KV Cache Quantization with FP8
Running 70B models with long contexts is basically a VRAM budgeting exercise. The KV cache grows linearly with sequence length and number of layers — at FP16, a 70B model with 8k context across 80 layers uses ~40GB just for KV.
FP8 KV cache
Switching KV to FP8 halves that. Modern H100s have native FP8 support so there's no emulation overhead. The tricky part is the quantization scheme — per-tensor vs per-token vs per-head all have different accuracy/overhead tradeoffs.

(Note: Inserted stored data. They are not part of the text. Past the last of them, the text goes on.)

Bi₆Ga₅In (space group P3m1) / PBEsol / C44: 14.23 GPa / Poisson's ratio (Hill): 0.326 / longitudinal wave speed cL in a polycrystal: 2.910 km/s / polycrystalline shear wave velocity: 1.479 km/s / θD from the mean sound velocity: 154.1 K
Mo₃V₂Nb₄ (space group P-3m1) / MACE-MPA-0 (machine-learned potential) / C44: 84.97 GPa / Poisson's ratio (Hill): 0.392 / longitudinal wave speed cL in a polycrystal: 5.745 km/s / polycrystalline shear wave velocity: 2.419 km/s / θD from the mean sound velocity: 320.7 K
CdIn2PbO6 (space group R-3) / PET-MAD-S 1.6 (machine-learned potential) / C44: 39.58 GPa / Poisson's ratio (Hill): 0.321 / longitudinal wave speed cL in a polycrystal: 5.106 km/s / polycrystalline shear wave velocity: 2.621 km/s / θD from the mean sound velocity: 360.2 K
MgHgSn2As4 (space group I-4) / MACE-MPA-0 (machine-learned potential) / C44: 16.58 GPa / Poisson's ratio (Hill): 0.372 / longitudinal wave speed cL in a polycrystal: 3.425 km/s / polycrystalline shear wave velocity: 1.546 km/s / θD from the mean sound velocity: 168.8 K
KHI2 (space group I4/mcm) / PET-OMat-S (machine-learned potential) / C44: 3.35 GPa / Poisson's ratio (Hill): 0.280 / longitudinal wave speed cL in a polycrystal: 2.150 km/s / polycrystalline shear wave velocity: 1.188 km/s / θD from the mean sound velocity: 118.2 K
AgCuAl2Te4 (space group I-42m) / PET-OMAD-S (machine-learned potential) / C44: 24.25 GPa / Poisson's ratio (Hill): 0.345 / longitudinal wave speed cL in a polycrystal: 3.768 km/s / polycrystalline shear wave velocity: 1.833 km/s / θD from the mean sound velocity: 200.8 K
Zn₂HgMgTe₄ (space group I-4) / PET-OMat-S (machine-learned potential) / C44: 23.34 GPa / Poisson's ratio (Hill): 0.302 / longitudinal wave speed cL in a polycrystal: 3.292 km/s / polycrystalline shear wave velocity: 1.752 km/s / θD from the mean sound velocity: 182.8 K
TaCoGe (space group P63mc) / SevenNet-l3i5 (machine-learned potential) / C44: 75.71 GPa / Poisson's ratio (Hill): 0.338 / longitudinal wave speed cL in a polycrystal: 4.874 km/s / polycrystalline shear wave velocity: 2.411 km/s / θD from the mean sound velocity: 329.8 K
TlPbNaBr₆ (space group P312) / SevenNet-l3i5+D3(BJ) (machine-learned potential) / C44: 6.62 GPa / Poisson's ratio (Hill): 0.366 / longitudinal wave speed cL in a polycrystal: 2.396 km/s / polycrystalline shear wave velocity: 1.102 km/s / θD from the mean sound velocity: 115.4 K
Cu₂MgPd₃ (space group P-3m1) / EAM (force field) (remark: doubtful: it relaxed to a cell whose proportions differ from the given one's by over 8%) / C44: 21.71 GPa / Poisson's ratio (Hill): 0.386 / longitudinal wave speed cL in a polycrystal: 4.391 km/s / polycrystalline shear wave velocity: 1.893 km/s / θD from the mean sound velocity: 258.5 K
PdBaTe₂ (space group I-4m2) / SevenNet-l3i5 (machine-learned potential) / C44: 11.34 GPa / Poisson's ratio (Hill): 0.393 / longitudinal wave speed cL in a polycrystal: 3.168 km/s / polycrystalline shear wave velocity: 1.331 km/s / θD from the mean sound velocity: 141.7 K
LiHf4InC2 (space group P-6m2) / SevenNet-0 (machine-learned potential) / C44: 20.45 GPa / Poisson's ratio (Hill): 0.335 / longitudinal wave speed cL in a polycrystal: 3.824 km/s / polycrystalline shear wave velocity: 1.906 km/s / θD from the mean sound velocity: 241.6 K
LiK₂OCl (space group P4/mmm) / PET-MAD-S 1.6 (machine-learned potential) / C44: 13.21 GPa / Poisson's ratio (Hill): 0.251 / longitudinal wave speed cL in a polycrystal: 5.133 km/s / polycrystalline shear wave velocity: 2.959 km/s / θD from the mean sound velocity: 353.8 K
L12 Zn₃Ti / PBEsol / C44: 87.34 GPa / Poisson's ratio (Hill): 0.309 / longitudinal wave speed cL in a polycrystal: 5.117 km/s / polycrystalline shear wave velocity: 2.688 km/s / θD from the mean sound velocity: 369.3 K
AlPSiS (space group P3m1) / PET-OMat-S+D3(BJ) (machine-learned potential) / C44: 15.04 GPa / Poisson's ratio (Hill): 0.223
ordered Ba₂Si₀.₅Ge₀.₅ (space group R-3m) / PBEsol / C44: 14.58 GPa / Poisson's ratio (Hill): 0.300 / longitudinal wave speed cL in a polycrystal: 2.888 km/s / polycrystalline shear wave velocity: 1.542 km/s / θD from the mean sound velocity: 149.8 K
DFT (PBEsol) run on Pb2SnZnS4 [Pm], at 2 GPa finished: hole conductivity effective mass (directional harmonic mean) = 0.453 m₀
MVS run on V3Ru2 [P4/mmm] finished: average DOS within approximately ±0.2 eV of the Fermi level = 1.111 states/eV per atom
rVV10 run on C8H2Br4O4 [C2/m] finished: calculated lowest direct bandgap = 3.049 eV
r2SCAN+D3(BJ)-ATM run on InSr [R-3m, no. 166], initialized in the R-3m phase finished: volume = 35.8 Å^3/atom
GAM run on ordered MgZn0.75Cd0.25LaIn [P-43m, no. 215] finished: volume = 25.9 Å^3/atom
DFT (r2SCAN) run on NiSc4 [I4/m, no. 87] finished: E_f = -0.17 eV/atom
HSE06+BSE run on gallium vanadate (GaVO4) [Cmcm, no. 63], ε_[100] = +0.75%, uniaxial finished: binding energy Eb of the lowest-energy direct exciton = 1.104 eV, excitation energy of the lowest-lying bright excitonic state = 3.946 eV, RI at 589 nm (incl. excitons) = 2.153
DFT (LDA) run on VBe12 [I4/mmm, no. 139] (remark: doubtful: it includes the strain energy of another functional's geometry) finished: E_f = -0.09 eV/atom
PET-MAD-S 1.6 (machine-learned potential) run on Hf [Im-3m] finished: volume = 22.1 Å^3/atom [experiment: Hf (P63/mmc): volume = 22.35 Å³/atom (diffraction)]
DFT (r2SCAN) run on Ga2AuCoLa [P4/nmm, no. 129] finished: calculated band-gap energy = 0.00 eV
GW (G0W0 from HSE06) run on C6H8Al2O4 [P-1, no. 2], ε_[001] = +2%, uniaxial finished: calculated lowest direct bandgap = 5.921 eV
SOGGA run on AlKTe2 [P42/m, no. 84], (001) plane strained biaxially by -3% finished: effective mass of electrons = 0.66 m₀
DFT (r2SCAN) run on Os2Sb2TeS [P-1], -3.6% uniaxial strain along [010] finished: hole conductivity effective mass (directional harmonic mean) = 0.605 m₀, strain energy Es = 19.31 meV per atom, uniaxial stress σ (positive in tension) = -8.334 GPa
SevenNet-0 (machine-learned potential) run on Mn4FeNi3 [Pmmm] finished: bulk modulus B = 140 GPa
vdW-DF2 run on HfCoGe2 [P4/nmm] finished: calculated band-gap energy = 0.00 eV
DFT (r2SCAN) run on BiYMg2O6 [R3, no. 146] finished: effective mass of electrons = 0.54 m₀
DFT (r2SCAN) run on fcc palladium finished: average DOS within approximately ±0.2 eV of the Fermi level = 2.167 states/eV per atom, mean Fermi speed = 2.941 10⁵ m/s, Hill shear modulus = 42.34 GPa, VRH Young's modulus = 118.1 GPa, stiffness matrix element C11 = 217.5 GPa, stiffness matrix element C12 = 171.6 GPa [experiment: shear modulus = 48.3 GPa, Young's modulus = 124 GPa (in tension), C11 = 227.1 GPa (single crystal, 300 K), C12 = 176 GPa (cubic, single crystal, 298 K, adiabatic)]
DFT (PBEsol) run on RuCo2NiAl4 [P4/mmm], +1.2% biaxial strain in the (100) plane finished: lattice parameter c = 2.943 Å, volumetric mass density = 6.615 g/cm3, average distance from each atom to its closest neighbor = 2.503 Å, minimum first-shell distance around Al = 2.500 Å, longest Al bond length in the first coordination shell = 2.511 Å, out-of-plane strain ε⊥ for the (100) orientation = -1.019 %
DFT (r2SCAN) run on Ru4La2GeSb3 [P-4m2, no. 115] finished: E_f = -0.59 eV/atom
DFT (PBEsol) run on Ni2Co3Ru3 [Immm, no. 71] finished: volume = 11.5 Å^3/atom
EAM (force field) run on ZrPt6Al [P4/mmm] finished: bulk modulus B = 186 GPa
r2SCAN+rVV10 run on thortveitite-type magnesium pyroarsenate finished: effective mass of electrons = 0.41 m₀
hybrid DFT (HSE06) run on Ti3SbO2 [P-3m1] finished: calculated band-gap energy = 0.00 eV
hybrid DFT (HSE06) run on lanthanum tantalate (LaTaO4) [Pbca, no. 61], (001) plane strained biaxially by +2.4% finished: calculated band-gap energy = 4.40 eV
PBE0 run on CdKCO3F [P-6m2, no. 187] finished: calculated band-gap energy = 4.38 eV [experiment: optical gap = 5.46 eV (powder, UV-vis diffuse reflectance)]
HSEsol run on ordered Mg0.25Cd0.5Zn0.25Te [P-42m, no. 111] finished: calculated band-gap energy = 2.00 eV
DFT (r2SCAN) run on IrAsF6 [R-3] finished: bulk modulus B = 39 GPa
EAM (force field) run on Pt2Cu7 [P-31m] finished: stiffness matrix element C44 = 42.39 GPa, ν (Hill average) = 0.346, longitudinal sound velocity vl (polycrystalline) = 4.017 km s⁻¹, transverse wave speed cT in a polycrystalline solid = 1.948 km s⁻¹, elastic Debye temperature θD = 285.1 K
DFT (PBEsol) run on Pd11Mn [Immm, no. 71], (001) plane strained biaxially by -0.8% (remark: not the ground state) finished: average DOS within approximately ±0.4 eV of the Fermi level = 1.449 states/eV per atom, spin polarization P close to the Fermi level = 9.52 %, highest spin magnetic moment among all atomic sites = 3.857 μ_B, strain energy Es = 1.026 meV per atom, mean biaxial stress (tension positive) = -1.418 GPa
OFR2 run on TlCuPdZr [F-43m, no. 216] finished: average DOS within approximately ±0.2 eV of the Fermi level = 0.380 states/eV per atom, mean Fermi speed = 5.032 10⁵ m/s
hybrid DFT (HSE06) run on HfWSe4 [P2/m] finished: average DOS within approximately ±0.2 eV of the Fermi level = 0.419 states/eV per atom
DFT (r2SCAN) run on HfTiFe3Sb2 [Cm], Cm order (remark: doubtful) finished: effective mass of electrons = 3.64 m₀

First-principles data

When CaBi2ZrO6 (space group R3) (at 6 GPa) is calculated with LDA, the mean electronic dielectric constant ε∞ is 5.832, the direction-averaged n(0) is 2.415 and the birefringence (ne − no) is -0.092.

When K2AlTlTe4 (space group I-42m) is calculated with PBEsol (remark: doubtful), the mean electronic dielectric constant ε∞ is 8.953 and the direction-averaged n(0) is 2.992.

When Sr3W2O9 (space group R-3m) is calculated with r2SCAN+D3(BJ), the mean electronic dielectric constant ε∞ is 4.415, the direction-averaged n(0) is 2.101 and the birefringence (ne − no) is -0.114.

When Li2BeGeSe4 (space group I-4) (with the lattice vectors of Li2BeSiSe4) is calculated with r2SCAN+D3(BJ), the mean electronic dielectric constant ε∞ is 5.526, the direction-averaged n(0) is 2.351 and the birefringence (ne − no) is 0.080.

We ran PBEsol on In2Ga5P7 (space group I-4m2) (remark: doubtful) and found that its mean electronic dielectric constant ε∞ is 10.96, its average κL at 300 K is 36.66 W/(m K), its in-plane (⊥ c) lattice thermal conductivity at 300 K is 44.19 W/(m K), its average κL at 300 K (isotopically pure) is 38.26 W/(m K) and its direction-averaged n(0) is 3.310.

We ran PBEsol on CsRbCdZrO4 (space group I-4) and found that its mean electronic dielectric constant ε∞ is 3.411, its direction-averaged n(0) is 1.847 and its birefringence (ne − no) is -0.028.

When CsAcSeS (space group P2/m) is calculated with PBEsol, the mean electronic dielectric constant ε∞ is 4.859 and the direction-averaged n(0) is 2.204.

When SrCdC2N4 (space group Cmcm) is calculated with r2SCAN, the mean electronic dielectric constant ε∞ is 3.308 and the direction-averaged n(0) is 1.819.

When CdAl4O7 (space group C2/c) is calculated with r2SCAN, the mean electronic dielectric constant ε∞ is 2.863 and the direction-averaged n(0) is 1.692.

We ran PBEsol on pseudocubic CdIn2Se4 (remark: doubtful) and found that its mean electronic dielectric constant ε∞ is 8.023 and its direction-averaged n(0) is 2.833.

When Cs2RbKS2 (space group P-4m2) is calculated with PBEsol, the mean electronic dielectric constant ε∞ is 3.441, the direction-averaged n(0) is 1.855 and the birefringence (ne − no) is 0.000.

We ran r2SCAN on BaTiP2S8 (space group P-3) (+4.5% biaxial strain in the (0001) plane) (remark: doubtful) and found that its mean electronic dielectric constant ε∞ is 8.629 and its direction-averaged n(0) is 2.938.

When RbK2OCl (space group P4/mbm) is calculated with PBEsol (remark: doubtful), the mean electronic dielectric constant ε∞ is 2.900 and the direction-averaged n(0) is 1.703.

We ran r2SCAN on MgTiSe3 (space group R-3) (on the lattice of MgSiSe3) (remark: doubtful) and found that its mean electronic dielectric constant ε∞ is 14.06 and its direction-averaged n(0) is 3.750.

When ZrSiC2 (space group P3m1) is calculated with SOGGA11 (remark: doubtful), the mean electronic dielectric constant ε∞ is 13.99 and the direction-averaged n(0) is 3.741.

When HgAlSI (space group P3m1) is calculated with PBEsol (remark: doubtful: differences from other cells or methods may come from unequal k-meshes, smearings or other settings), the mean electronic dielectric constant ε∞ is 6.072.

We ran PBEsol on β-SbO2 (space group C2/c) and found that its mean electronic dielectric constant ε∞ is 5.466 and its direction-averaged n(0) is 2.338. When SbO2 (cervantite, Pna21) is measured, the refractive index is 2 (at 589 nm).

We ran PBEsol on Cd3Zn3S5Se (space group P3m1) (remark: doubtful) and found that its mean electronic dielectric constant ε∞ is 6.483 and its direction-averaged n(0) is 2.546.

When Sr2HfS4 (space group I4/mmm) is calculated with PBEsol (remark: doubtful), the mean electronic dielectric constant ε∞ is 7.386 and the direction-averaged n(0) is 2.718.

We ran r2SCAN+D4 on Al2GaPO7 (space group Cm) and found that its mean electronic dielectric constant ε∞ is 2.910 and its direction-averaged n(0) is 1.706.

When RbKHgSe (space group I-4m2) is calculated with PBEsol, the mean electronic dielectric constant ε∞ is 6.525, the direction-averaged n(0) is 2.554 and the birefringence (ne − no) is -0.001.

We ran r2SCAN on K3AlP2 (space group Ibam) (remark: doubtful) and found that its mean electronic dielectric constant ε∞ is 5.253 and its direction-averaged n(0) is 2.292.

We ran PBEsol on Th3P4-type Hf3N4 (+1.5% strain applied along the [110] axis) (remark: doubtful) and found that its mean electronic dielectric constant ε∞ is 11.63 and its direction-averaged n(0) is 3.411.

We ran PBEsol+D3(BJ) on Cs2RbAlCl6 (space group Fm-3m) and found that its mean electronic dielectric constant ε∞ is 2.692, its direction-averaged n(0) is 1.641 and its birefringence (ne − no) is 0.000.

We ran PBEsol on Cs2Sr2AsBi (space group P4mm) (remark: doubtful) and found that its mean electronic dielectric constant ε∞ is 6.781 and its direction-averaged n(0) is 2.604.

We ran r2SCAN on Sr2OBr2 (space group Ibam) and found that its mean electronic dielectric constant ε∞ is 3.196 and its direction-averaged n(0) is 1.788.

We ran r2SCAN+D3(BJ)-ATM on Zn2SnO4 (space group I-42m) and found that its mean electronic dielectric constant ε∞ is 3.946 and its direction-averaged n(0) is 1.986. As measured, Zn2SnO4 (Fd-3m) has an electronic permittivity of 4.13 (film, optical reflectance) and a refractive index of 2.

When P2Se5 (space group Fdd2) is calculated with PBEsol, the mean electronic dielectric constant ε∞ is 7.616 and the direction-averaged n(0) is 2.760.

We ran PBEsol on MgCdO2 (space group R3m) (at 4 GPa) (remark: doubtful) and found that its mean electronic dielectric constant ε∞ is 4.728 and its direction-averaged n(0) is 2.174.

We ran PBEsol on YSc2In2N5 (space group Cm) (biaxially strained by +3% in the (001) plane) (remark: doubtful) and found that its mean electronic dielectric constant ε∞ is 9.742 and its direction-averaged n(0) is 3.121.

We ran r2SCAN on CsVOBrCl3 (space group P1) (remark: doubtful) and found that its mean electronic dielectric constant ε∞ is 3.268 and its direction-averaged n(0) is 1.808.

We ran r2SCAN+D3(BJ) on Cs3YNb2O8 (space group P-3m1) and found that its mean electronic dielectric constant ε∞ is 3.193, its direction-averaged n(0) is 1.787 and its birefringence (ne − no) is -0.007.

Per-token quantization (separate scale per token per head) gives the best accuracy because attention scores are highly non-uniform across tokens. Per-tensor is faster to dequantize but loses more accuracy on long-range dependencies.
What I tested
On Llama 3 70B with 16k context:
- FP16 KV: 78GB total VRAM, doesn't fit on 2x A6000
- FP8 KV (per-tensor): 51GB, fits, ~0.3 perplexity regression
- FP8 KV (per-token): 52GB (small overhead for scales), ~0.1 perplexity regression
Worth it. The per-token scales cost almost nothing vs the accuracy gain.
Gotcha
You need to accumulate attention scores in FP32 even if KV is FP8, otherwise softmax precision tanks. Most frameworks do this automatically but worth verifying.